Speaker
Description
The Low-power Gigabit Transceiver (lpGBT) is a radiation-tolerant ASIC used in high-energy physics experiments for multipurpose high-speed bidirectional serial links. In 2023, almost 200,000 lpGBTs V1 were tested with a production test system that exercises the entire ASIC functionality to ensure its correct operation. Furthermore, qualification tests (Total Ionizing Dose, Single-Event Upsets…) were done for a dozen of lpGBTs. Despite the thorough production and qualification tests, a design issue named “stuck at power-up” was discovered, affecting a maximum of 0.9 % of delivered devices. The tools developed for the characterisation of this behaviour and the results obtained are given.
Summary (500 words)
The Low-power Gigabit Transceiver (lpGBT) is a radiation-tolerant ASIC that is used to implement multipurpose high speed bidirectional optical links for high-energy physics experiments and in particular for the HL-LHC upgrades of ATLAS and CMS. It provides a single bidirectional link to be used simultaneously for data readout, trigger data, timing and experiment control and monitoring.
Almost 200,000 chips (version 1) have been tested, which represents an unprecedented production volume of ASICs for the HEP community. During the production testing, for each chip, all I/O connectivity and internal functions were tested at both ambient and cold (-30° C). Furthermore, qualifications tests were done for a dozen of chips to test the behaviour of the lpGBT under radiation effects as Total Ionising Dose (TID) and Single-Event Upsets (SEU) as well as other specific use-cases.
Despite all these testing campaigns, an issue affected a minority of the devices. The problem was reported by the ATLAS ITk team during the testing campaign of the EoS Board, where one of the devices of the hundred already tested occasionally did not respond after power-on at low temperature. This did not happen systematically, but when the chip was unresponsive, only a power cycle could sometimes get the chip out of this state. This issue was referred to as “stuck at power-up”.
After an in-depth study of the troublesome lpGBT, first housed in its original EoS board and then in an VLDB+, it was discovered that the flip-flops of the register controlling one of the lpGBT features could inappropriately disable the clock signal propagation in the core logic at power-on. The occurrence rate among all lpGBTs was statistically estimated to be 0.9 % at most and required the submission of a new version of the chip (version 2) to fix it.
To know the real impact of this problem, a characterisation campaign was arranged. On one side, flip-flop matrices of the same technology as the lpGBT (65 nm) were used to assess their variability depending on the environmental conditions such as temperature, rise times, TID and ageing. On the other side, a PCB housing 64 lpGBTs was designed to characterise real chips at many different rise times and temperatures while detecting lpGBTs being stuck. This presentation focusses on the latter characterisation strategy.
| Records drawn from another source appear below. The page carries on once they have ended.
rhombohedral B2 Hf1 O6 Pb1 in R-3, No. 148, temperature: 300, mass of: Pb, mass: 87.6
functional: Boltzmann equation in the hybrid HSE06, with Pb's mass set to 87.6
HSE06 Boltzmann-transport mean phonon thermal conductivity at 300 K with mass substitution on one element: 2.44 W m-1 K-1
lattice thermal conductivity along the most conductive direction at 300 K from the Boltzmann transport equation (HSE06, atomic mass of one element changed): 2.80 W m-1 K-1
lowest directional κL at 300 K from the HSE06 phonon Boltzmann transport equation with one element's mass modified: 1.73 W m-1 K-1
κph along the most conductive direction divided by κph along the least conductive at 300 K (Peierls–Boltzmann equation, HSE06, one element's mass artificially changed): 1.62
HSE06-BTE mean phonon thermal conductivity κph at 300 K with no isotope disorder and the mass of one element substituted: 2.50 W m-1 K-1
HSE06-BTE average phonon linewidth normalized by frequency at 300 K with mass substitution on one element: 3.76 %

hexagonal B1 Ca3 O3 P1 in P6₃/mmc, No. 194, temperature: 300, mass of: Ca, mass: 87.6
functional: Boltzmann equation in the hybrid HSE06, with Ca's mass set to 87.6
HSE06 Boltzmann-transport mean phonon thermal conductivity at 300 K with mass substitution on one element: 2.39 W m-1 K-1
lattice thermal conductivity along the most conductive direction at 300 K from the Boltzmann transport equation (HSE06, atomic mass of one element changed): 2.73 W m-1 K-1
lowest directional κL at 300 K from the HSE06 phonon Boltzmann transport equation with one element's mass modified: 2.22 W m-1 K-1
κph along the most conductive direction divided by κph along the least conductive at 300 K (Peierls–Boltzmann equation, HSE06, one element's mass artificially changed): 1.23
HSE06-BTE mean phonon thermal conductivity κph at 300 K with no isotope disorder and the mass of one element substituted: 2.45 W m-1 K-1
HSE06-BTE average phonon linewidth normalized by frequency at 300 K with mass substitution on one element: 3.67 %

Na2MgSnS4 in I-4, temperature: 300, mass of: Mg, mass: 112.0
functional: Boltzmann equation in the hybrid HSE06, with Mg's mass set to 112
HSE06 Boltzmann-transport mean phonon thermal conductivity at 300 K with mass substitution on one element: 2.31 W m-1 K-1
lattice thermal conductivity along the most conductive direction at 300 K from the Boltzmann transport equation (HSE06, atomic mass of one element changed): 2.35 W m-1 K-1
lowest directional κL at 300 K from the HSE06 phonon Boltzmann transport equation with one element's mass modified: 2.24 W m-1 K-1
κph along the most conductive direction divided by κph along the least conductive at 300 K (Peierls–Boltzmann equation, HSE06, one element's mass artificially changed): 1.05
HSE06-BTE mean phonon thermal conductivity κph at 300 K with no isotope disorder and the mass of one element substituted: 2.33 W m-1 K-1
HSE06-BTE average phonon linewidth normalized by frequency at 300 K with mass substitution on one element: 3.37 %

delafossite CuInO2 in R-3m, temperature: 300, mass of: Cu, mass: 300.0
functional: Boltzmann equation in the hybrid HSE06, with Cu's mass set to 300
HSE06 Boltzmann-transport mean phonon thermal conductivity at 300 K with mass substitution on one element: 26.18 W m-1 K-1
lattice thermal conductivity along the most conductive direction at 300 K from the Boltzmann transport equation (HSE06, atomic mass of one element changed): 36.65 W m-1 K-1
lowest directional κL at 300 K from the HSE06 phonon Boltzmann transport equation with one element's mass modified: 20.94 W m-1 K-1
κph along the most conductive direction divided by κph along the least conductive at 300 K (Peierls–Boltzmann equation, HSE06, one element's mass artificially changed): 1.75
HSE06-BTE mean phonon thermal conductivity κph at 300 K with no isotope disorder and the mass of one element substituted: 28.01 W m-1 K-1
HSE06-BTE average phonon linewidth normalized by frequency at 300 K with mass substitution on one element: 1.06 %

orthorhombic rubidium gadolinium copper sulfide (RbGd₂CuS₄) in Cmcm, No. 63, temperature: 300, mass of: Cu, mass: 127.1
functional: Boltzmann equation in the hybrid HSE06, with Cu's mass set to 127.1
remark: without scattering by spins
HSE06 Boltzmann-transport mean phonon thermal conductivity at 300 K with mass substitution on one element: 2.43 W m-1 K-1
lattice thermal conductivity along the most conductive direction at 300 K from the Boltzmann transport equation (HSE06, atomic mass of one element changed): 3.38 W m-1 K-1
lowest directional κL at 300 K from the HSE06 phonon Boltzmann transport equation with one element's mass modified: 1.79 W m-1 K-1
κph along the most conductive direction divided by κph along the least conductive at 300 K (Peierls–Boltzmann equation, HSE06, one element's mass artificially changed): 1.89
HSE06-BTE mean phonon thermal conductivity κph at 300 K with no isotope disorder and the mass of one element substituted: 2.45 W m-1 K-1
κ_lat(300 K) along the a axis from the BTE with HSE06 force constants and mass substitution on one element: 3.38 W m-1 K-1

AgZn2AlS4 in I-42m, temperature: 300, mass of: Zn, mass: 200.6
functional: Boltzmann equation in the hybrid HSE06, with Zn's mass set to 200.6
HSE06 Boltzmann-transport mean phonon thermal conductivity at 300 K with mass substitution on one element: 5.13 W m-1 K-1
lattice thermal conductivity along the most conductive direction at 300 K from the Boltzmann transport equation (HSE06, atomic mass of one element changed): 5.54 W m-1 K-1
lowest directional κL at 300 K from the HSE06 phonon Boltzmann transport equation with one element's mass modified: 4.31 W m-1 K-1
κph along the most conductive direction divided by κph along the least conductive at 300 K (Peierls–Boltzmann equation, HSE06, one element's mass artificially changed): 1.29
HSE06-BTE mean phonon thermal conductivity κph at 300 K with no isotope disorder and the mass of one element substituted: 5.28 W m-1 K-1
HSE06-BTE average phonon linewidth normalized by frequency at 300 K with mass substitution on one element: 1.94 %

tetragonal P4 Si1 Sn1 Zn2 in I-4, No. 82, temperature: 300, mass of: Si, mass: 72.6
functional: Boltzmann equation in the hybrid HSE06, with Si's mass set to 72.6
HSE06 Boltzmann-transport mean phonon thermal conductivity at 300 K with mass substitution on one element: 32.57 W m-1 K-1
lattice thermal conductivity along the most conductive direction at 300 K from the Boltzmann transport equation (HSE06, atomic mass of one element changed): 33.02 W m-1 K-1
lowest directional κL at 300 K from the HSE06 phonon Boltzmann transport equation with one element's mass modified: 31.68 W m-1 K-1
κph along the most conductive direction divided by κph along the least conductive at 300 K (Peierls–Boltzmann equation, HSE06, one element's mass artificially changed): 1.04
HSE06-BTE mean phonon thermal conductivity κph at 300 K with no isotope disorder and the mass of one element substituted: 34.69 W m-1 K-1
HSE06-BTE average phonon linewidth normalized by frequency at 300 K with mass substitution on one element: 0.80 %

orthorhombic strontium gadolinium oxide (SrGd₂O₄) in Pnma, No. 62, temperature: 300, mass of: Sr, mass: 137.3
functional: Boltzmann equation in the hybrid HSE06, with Sr's mass set to 137.3
remark: without scattering by spins
HSE06 Boltzmann-transport mean phonon thermal conductivity at 300 K with mass substitution on one element: 2.40 W m-1 K-1
lattice thermal conductivity along the most conductive direction at 300 K from the Boltzmann transport equation (HSE06, atomic mass of one element changed): 3.85 W m-1 K-1
lowest directional κL at 300 K from the HSE06 phonon Boltzmann transport equation with one element's mass modified: 1.60 W m-1 K-1
κph along the most conductive direction divided by κph along the least conductive at 300 K (Peierls–Boltzmann equation, HSE06, one element's mass artificially changed): 2.41
HSE06-BTE mean phonon thermal conductivity κph at 300 K with no isotope disorder and the mass of one element substituted: 2.41 W m-1 K-1
κ_lat(300 K) along the a axis from the BTE with HSE06 force constants and mass substitution on one element: 1.74 W m-1 K-1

The “lpGBT 8x8 PCB” hosts 64 lpGBTs with independent I2C communication lines for each lpGBT and four power sources feeding each block of 16 chips. The lpGBTs are controlled by two Ethernet-to-I2C boxes and fed by a power supply with rise time control for which a minimum rise time of 40 μs can be achieved. Moreover, with this board each lpGBT can be removed independently from the power input in case of possible shorts that could happen during assembly. Characterisation of 640 lpGBTs V1 and 640 lpGBTs V2 was performed.
Results and conclusions from this large-scale test programme gave additional information for the different users in the HL-LHC community and provided confidence that the issue was fixed in the lpGBT V2.